TASK TO CARRY OUT:
Answer these from the forum thread on cryoSPARC benchmarks.
(a) What approximate run time, in seconds, does the table give for Local Motion Correction?
(b) How large was the root dir that the poster described as very small?
(c) What box size did the large particles have in the jobs that got progressively slower?

Hi,
I am trying to troubleshoot performance issues on my GPU, and figure out whether they are hardware or software related.
Does anyone (@stephan?) have completion times for the benchmark workflow (https://cryosparc.com/docs/tutorials/extensive-workflow) with or without the “all job types” option?
Cheers
Oli
1 Like
March 2021 Edit: Updated benchmarks for cryoSPARC 3.1
Hi @olibclarke, here are the results from our tests with cryoSPARC v3.1 on a 4GPU machine with the T20S subset:
The Extensive Workflow takes ~1 hour with the default settings and ~1 hour 30 minutes with all job types enabled (note that some jobs run in parallel when enough GPUs are available).
Here are some rough average completion times for each job type:
Job Type |
Approximate Run Time (seconds) |
Import Movies |
92 |
Patch Motion Correction (Multi) |
220 |
Full Frame Motion Correction (Multi) |
75 |
Patch CTF Estimation (Multi) |
66 |
Curate Exposures |
1.1 |
Blob Picker |
12 |
Template Picker |
13 |
Inspect Picks |
12 |
Extract from Micrographs (CPU) |
39 |
Extract from Micrographs (GPU) |
43 |
Local Motion Correction |
180 |
Select 2D Classes |
7.5 |
Ab-Initio Reconstruction (1 class) |
450 |
Ab-Initio Reconstruction (3 class) |
800 |
Homogenous Refinement |
1940 |
Heterogeneous Refinement (3 class) |
3000 |
Non-Uniform Refinement |
4300 |
Sharpen |
32 |
Validation |
94 |
Global CTF Refinement |
41 |
Local CTF Refinement |
46 |
3D Variability |
560 |
3D Variability Display |
140 |
3 Likes
That is exceedingly helpful, thank you @nfrasser!!
It seems like my root dir is very small (18G) and cryosparc was filling up /tmp/
. somehow that was causing a slowdown I think, because when I move /tmp/
and symlink it back to root, I get results comparable to what @nfrasser posted, whereas previously it completely stalled overnight. Don’t know if that makes any sense but fingers crossed I think the issue is fixed, regardless!
2 Likes
I am still having issues with this same GPU… the performance benchmarks look fine, but when I run a bunch of jobs sequentially with large particles (512 box size) they get progressively slower. Particularly noticeable with local decomposition and FSC calculation steps which become extremely slow (many hours). The GPUs look fine in terms of temperature and usage, so I’m not sure what the issue could be - could it be the SSD? One NU-refine job only completed the first iteration (8000 particles) overnight…
Hi @olibclarke,
We have seen something like this before a few times and it’s been related to the operating system using system RAM for file caching. Theoretically, the OS is supposed to use empty RAM to cache recently read files and then evict those files when a process requests RAM. But for some reason, when the system is under load and there are lots of memory allocations on CPU going on (eg during FSC computation or NU-refine as you said) the OS becomes very slow at evicting cached files.

SOURCE INFORMATION:
{"formula": "quartz (SiO2)", "sg": "#154", "case": "germanium–vacancy defect pair (Ge_Si–Va_O), charge 0, atom: O with 1 Si at 1.61 Å and 1 Ge at 1.78 Å, 1.8 Å from the defect", "xc": "PBEsol ΔSCF on r²SCAN geometries", "remark": "such values missed their lab check", "O 1s core-level shift relative to the perfect crystal [eV]": -0.79}
{"formula": "amorphous In2O3", "case": "O atom (neighbours In at 2.07 Å (which has 5 O), In at 2.08 Å (6 O), In at 2.10 Å (5 O); 2.94 Å from the defect) at an O vacancy (charge +2; the missing O was bonded to 3 In; nearest metals In at 2.4 Å, In at 2.6 Å, In at 2.8 Å, In at 3.8 Å and In at 3.9 Å)", "xc": "r²SCAN ΔSCF", "remark": "not checked against measurements; a learned potential made the glass; without the cell's charged background, about 0.2 eV higher per unit of positive charge", "O 1s core-level binding energy shift relative to the O average in the defect-free film [eV]": 0.04}
{"formula": "a-SiO2 on (-201)-oriented β-Ga2O3", "case": "mean line of the regular O atoms inside the amorphous SiO2 in a stack", "xc": "HSE06 ΔSCF", "remark": "one small model of the interface; includes this model's interface dipole", "O 1s core-level shift (CLS) referenced to the mean binding energy within the β-phase Ga2O3 [eV]": 1.44}
{"formula": "beta-Si3N4", "case": "carbon–oxygen defect pair (C_Si–O_i), charge -2, atom: O with 1 C at 1.23 Å, part of the defect", "xc": "PBEsol ΔSCF on r²SCAN geometries", "remark": "such values missed their lab check", "O 1s core-level shift with respect to O_N in the +1 charge state [eV]": -3.97}
{"formula": "Al2O3/SiO2/Si(001)", "case": "O atom (bonded to 3 Al at 1.79 to 1.91 Å; 1.1 Å into the amorphous Al2O3 from the SiO2/Al2O3 interface nearest the channel's lower face) in a stack", "xc": "r²SCAN ΔSCF on HSE06 geometries", "remark": "atoms' shifts narrowly missed their lab check; one small model of the interface; includes this model's interface dipole", "ΔBE(O 1s) vs. the interior mean of the a-SiO2 on the channel's top surface [eV]": -1.20}
{"formula": "monoclinic HfO2", "sg": "P21/c", "case": "Si on Hf's site next to interstitial N, charge -1, on the O site with 4 Hf at 2.14 to 2.25 Å, atom: O with 1 N at 1.45 Å and 2 Hf at 2.06 to 2.09 Å, 1.5 Å from the defect", "xc": "PBEsol ΔSCF on r²SCAN geometries", "remark": "such values missed their lab check", "O 1s BE shift referenced to the same crystallographic site in the pristine host [eV]": 0.63, "O 1s binding energy minus its site-averaged value in the defect-free lattice [eV]": 0.87}
{"formula": "bare, unpassivated (10-10) GaN", "case": "O atom (in CH3O; bonded to C, and to Ga of the surface) of reacted MeOH (split into CH3O (on Ga) and H (on N)), coverage 1.01 × 10¹⁴ cm⁻²", "xc": "HSE06 ΔSCF on r²SCAN+rVV10 geometries", "remark": "not checked against measurements; other products may be lower", "O 1s XPS chemical shift referenced to gaseous methanol (O bonded to H and C) [eV]": -3.81}
{"formula": "amorphous oxide with a metal composition of In:Ga:Zn = 1:3:2", "case": "O atom (neighbours Ga at 1.81 Å (which has 4 O), Zn at 1.98 Å (4 O), Ga at 2.04 Å (5 O); 2.53 Å from the defect) at interstitial H (charge -1; as H on metal; nearest metals Zn at 1.7 Å, Zn at 1.7 Å, Zn at 2.4 Å, Zn at 3.1 Å and In at 3.1 Å)", "xc": "r²SCAN ΔSCF", "remark": "not checked against measurements; a learned potential made the glass; usually not the lowest form at this charge; without the cell's charged background, about 0.2 eV higher per unit of positive charge", "O 1s core-level binding energy shift relative to the O average in the defect-free film [eV]": -0.04}
{"formula": "a-InGaZnO4 at a low density of 5.24 g/cm³", "case": "O atom (neighbours Zn at 1.95 Å (which has 4 O), In at 2.05 Å (5 O), In at 2.07 Å (5 O)), undefected host, quenched structure no. 1", "xc": "r²SCAN ΔSCF", "remark": "not checked against measurements; a learned potential made the glass", "O 1s core-level binding energy shift relative to the O average in the defect-free film [eV]": -0.54}
{"formula": "amorphous oxide with a metal composition of In:Ga:Zn = 3:1:2", "case": "O atom (neighbours Zn at 1.85 Å (which has 4 O), In at 2.05 Å (4 O), In at 2.14 Å (6 O); 3.28 Å from the defect) at an O vacancy holding one H (charge +1; as H on metal; the missing O was bonded to 2 In and 1 Ga; nearest metals In at 2.0 Å, In at 2.4 Å, Ga at 2.4 Å, Ga at 3.2 Å and Zn at 3.5 Å)", "xc": "r²SCAN ΔSCF", "remark": "not checked against measurements; a learned potential made the glass; without the cell's charged background, about 0.2 eV higher per unit of positive charge", "O 1s core-level binding energy shift relative to the O average in the defect-free film [eV]": -0.47}
{"formula": "amorphous oxide with a metal composition of In:Ga:Zn = 3:1:1", "case": "O atom (neighbours Zn at 1.98 Å (which has 5 O), Zn at 2.05 Å (5 O), In at 2.08 Å (5 O), In at 2.46 Å (6 O)), undefected host, quenched structure no. 1", "xc": "LAK ΔSCF on r²SCAN geometries", "remark": "not checked against measurements; a learned potential made the glass", "O 1s core-level binding energy shift relative to the O average in the defect-free film [eV]": -0.33}
{"formula": "amorphous oxide with a metal composition of In:Ga:Zn = 3:2:1", "case": "O atom (neighbours Ga at 1.92 Å (which has 5 O), In at 2.17 Å (6 O), In at 2.20 Å (5 O), In at 2.32 Å (5 O)), undefected host, quenched structure no. 1", "xc": "LAK ΔSCF on r²SCAN geometries", "remark": "not checked against measurements; a learned potential made the glass", "O 1s core-level binding energy shift relative to the O average in the defect-free film [eV]": -0.06}
{"formula": "SiO2 on Si(001) (model 3)", "case": "O atom (bonded to 2 Si at 1.61 to 1.64 Å with an angle of 131°; 3.3 Å from the defect's centre; 1.6 Å into the Si from the interface) at a Si dangling bond (backed by three Si, a model of the Pb1 centre) (charge +1; 1.4 Å into the Si from the interface) in a stack", "xc": "HSE06 ΔSCF", "remark": "atoms' shifts narrowly missed their lab check; one small model of the interface; includes this model's interface dipole", "O 1s core-level shift with respect to the mean binding energy in the interior of a-SiO2 without the defect [eV]": -1.12}
{"formula": "amorphous HfO2 on single-layer MoS2", "case": "O atom (bonded to 3 Hf at 2.00 to 2.30 Å; 3.5 Å from the defect's centre; 6.7 Å into the amorphous HfO2 from the interface) at an O vacancy (charge +2; 6.1 Å into the amorphous HfO2 from the interface) in a stack", "xc": "r²SCAN ΔSCF on HSE06+D3(BJ) geometries", "remark": "atoms' shifts narrowly missed their lab check; one small model of the interface; includes a wider rearrangement of the stack", "ΔBE (O 1s, same atom, with defect minus without) [eV]": 0.88}
{"formula": "amorphous oxide with a metal composition of In:Ga:Zn = 1:1:2", "case": "O atom (neighbours Ga at 1.85 Å (which has 4 O), Zn at 1.96 Å (4 O), Zn at 2.06 Å (4 O), In at 2.27 Å (6 O); 2.86 Å from the defect) at an O vacancy (charge +2; the missing O was bonded to 1 In, 1 Ga and 2 Zn; nearest metals Zn at 2.4 Å, In at 2.4 Å, Zn at 2.6 Å, Ga at 2.8 Å and Ga at 3.6 Å)", "xc": "HSE06 ΔSCF on r²SCAN geometries", "remark": "not checked against measurements; a learned potential made the glass; includes a lasting rearrangement of the glass; without the cell's charged background, about 0.2 eV higher per unit of positive charge", "O 1s core-level binding energy shift relative to the O average in the defect-free film [eV]": 0.60}
{"formula": "ZrO2(001) (monoclinic, hydroxylated, bridging OH at 7.5 nm⁻²)", "case": "O atom (in ClMoO2; bonded to Mo, and to Zr of the surface) of the adsorbed product of the step O-H* + MoO2Cl2 → O-MoO2Cl* + HCl, coverage 0.93 × 10¹⁴ cm⁻²", "xc": "r²SCAN ΔSCF on r²SCAN+rVV10 geometries", "remark": "not checked against measurements; the product may have lower forms", "O 1s core-level shift with respect to Mo-bound O in gaseous MoO2Cl2 [eV]": -2.53, "initial-state contribution to the oxygen 1s chemical shift from oxygen bonded to molybdenum in MoO2Cl2 vapour [eV]": -1.01, "final-state relaxation contribution to the O 1s chemical shift from oxygen bonded to molybdenum in the free MoO2Cl2 molecule [eV]": -1.52}
{"formula": "amorphous oxide with a metal composition of In:Ga:Zn = 5:1:3", "case": "O atom (neighbours Ga at 1.81 Å (which has 4 O), Zn at 1.93 Å (4 O), In at 2.08 Å (5 O); 2.86 Å from the defect) at an O vacancy holding one H (charge +1; as H on metal; the missing O was bonded to 2 In, 1 Ga and 1 Zn; nearest metals Ga at 2.0 Å, In at 2.3 Å, In at 2.5 Å, Zn at 2.5 Å and In at 3.4 Å)", "xc": "LAK ΔSCF on r²SCAN geometries", "remark": "not checked against measurements; a learned potential made the glass; without the cell's charged background, about 0.2 eV higher per unit of positive charge", "O 1s core-level binding energy shift relative to the O average in the defect-free film [eV]": 0.51}
{"formula": "a-Ga-Zn-O (cation ratio Ga:Zn = 2:1)", "case": "O atom (neighbours Ga at 1.86 Å (which has 4 O), Zn at 1.95 Å (5 O), Ga at 2.03 Å (4 O), Ga at 2.09 Å (5 O); 3.92 Å from the defect) at an O vacancy holding two H (charge 0; as two H on metals; the missing O was bonded to 3 Ga; nearest metals Ga at 1.9 Å, Ga at 2.0 Å, Ga at 2.4 Å, Ga at 3.3 Å and Ga at 3.4 Å)", "xc": "HSE06 ΔSCF on r²SCAN geometries", "remark": "not checked against measurements; a learned potential made the glass", "O 1s core-level binding energy shift relative to the O average in the defect-free film [eV]": 0.14}
{"formula": "HfO2 on InAs(001) (In-term.)", "case": "O atom (bonded to 1 Hf at 2.00 Å and 2 In at 2.18 to 2.29 Å; 0.3 Å into the InAs from the interface) in a stack", "xc": "HSE06 ΔSCF", "remark": "atoms' shifts narrowly missed their lab check; one small model of the interface; includes this model's interface dipole", "O 1s XPS peak shift towards higher binding energy from the average position inside the amorphous HfO2 [eV]": -1.24}
{"formula": "amorphous In-Ga-Zn oxide (In:Ga:Zn = 4:2:3)", "case": "O atom (neighbours Ga at 1.92 Å (which has 4 O), Zn at 1.94 Å (4 O), Ga at 1.98 Å (5 O), In at 2.63 Å (5 O); 3.35 Å from the defect) at an O vacancy (charge 0; the missing O was bonded to 2 In and 1 Ga; nearest metals Ga at 1.4 Å, In at 1.8 Å, In at 2.3 Å, Zn at 2.7 Å and Zn at 3.4 Å)", "xc": "r²SCAN ΔSCF", "remark": "not checked against measurements; a learned potential made the glass", "O 1s core-level binding energy shift relative to the O average in the defect-free film [eV]": -0.12}
{"formula": "non-crystalline Al2O3 layer over a non-crystalline Si3N4 underlayer", "case": "O atom (bonded to 4 Al at 1.80 to 1.98 Å; 2.4 Å into the amorphous Al2O3 from the interface) in a stack", "xc": "r²SCAN ΔSCF on HSE06 geometries", "remark": "atoms' shifts narrowly missed their lab check; one small model of the interface", "O 1s XPS peak shift towards higher binding energy from the average position inside the amorphous Al2O3 [eV]": 0.52}
{"formula": "monoclinic Ga2O3", "case": "indium–vacancy defect pair (In_Ga–Va_O), charge 0, on the O site with 3 Ga at 1.84 to 1.94 Å and the Ga site with 4 O at 1.84 to 1.87 Å, atom: O with 2 Ga at 1.90 to 1.91 Å and 1 In at 2.08 Å, 2.1 Å from the defect", "xc": "r²SCAN ΔSCF", "remark": "such values missed their lab check", "O 1s BE shift referenced to the same crystallographic site in the pristine host [eV]": -0.71, "O 1s binding energy minus its site-averaged value in the defect-free lattice [eV]": -0.93, "O 1s initial-state CLS vs. the equivalent site in defect-free bulk [eV]": -0.51, "core-hole screening component of the oxygen 1s XPS chemical shift vs. the same crystallographic site in the defect-free crystal [eV]": -0.20}
{"formula": "bare Ru(0001)", "case": "O atom (bonded to Mo, and to Ru of the surface; one of 2 alike) of intact adsorbed MoO2Cl2, coverage 0.99 per nm²", "xc": "RPBE ΔSCF on r²SCAN+rVV10 geometries", "remark": "not checked against measurements; partly dissociated, with a bond stretched by over 18%; at best metastable, as a reacted form is lower", "chemical shift of the oxygen 1s binding energy relative to oxygen bonded to molybdenum in MoO2Cl2 vapour, corrected by adding the work function of the adsorbate-free surface [eV]": -3.52}
{"formula": "wurtzite BeO", "case": "vacant beryllium site, charge -2, atom: O with 3 Be at 1.54 to 1.55 Å, 1.8 Å from the defect", "xc": "PBEsol ΔSCF on r²SCAN geometries", "remark": "such values missed their lab check", "O 1s core-level shift relative to the perfect crystal [eV]": -2.73}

OUTPUT BELOW:
(a) The table gives approximately 180 seconds for Local Motion Correction.
(b) The root dir was 18G.
(c) The large particles had a box size of 512.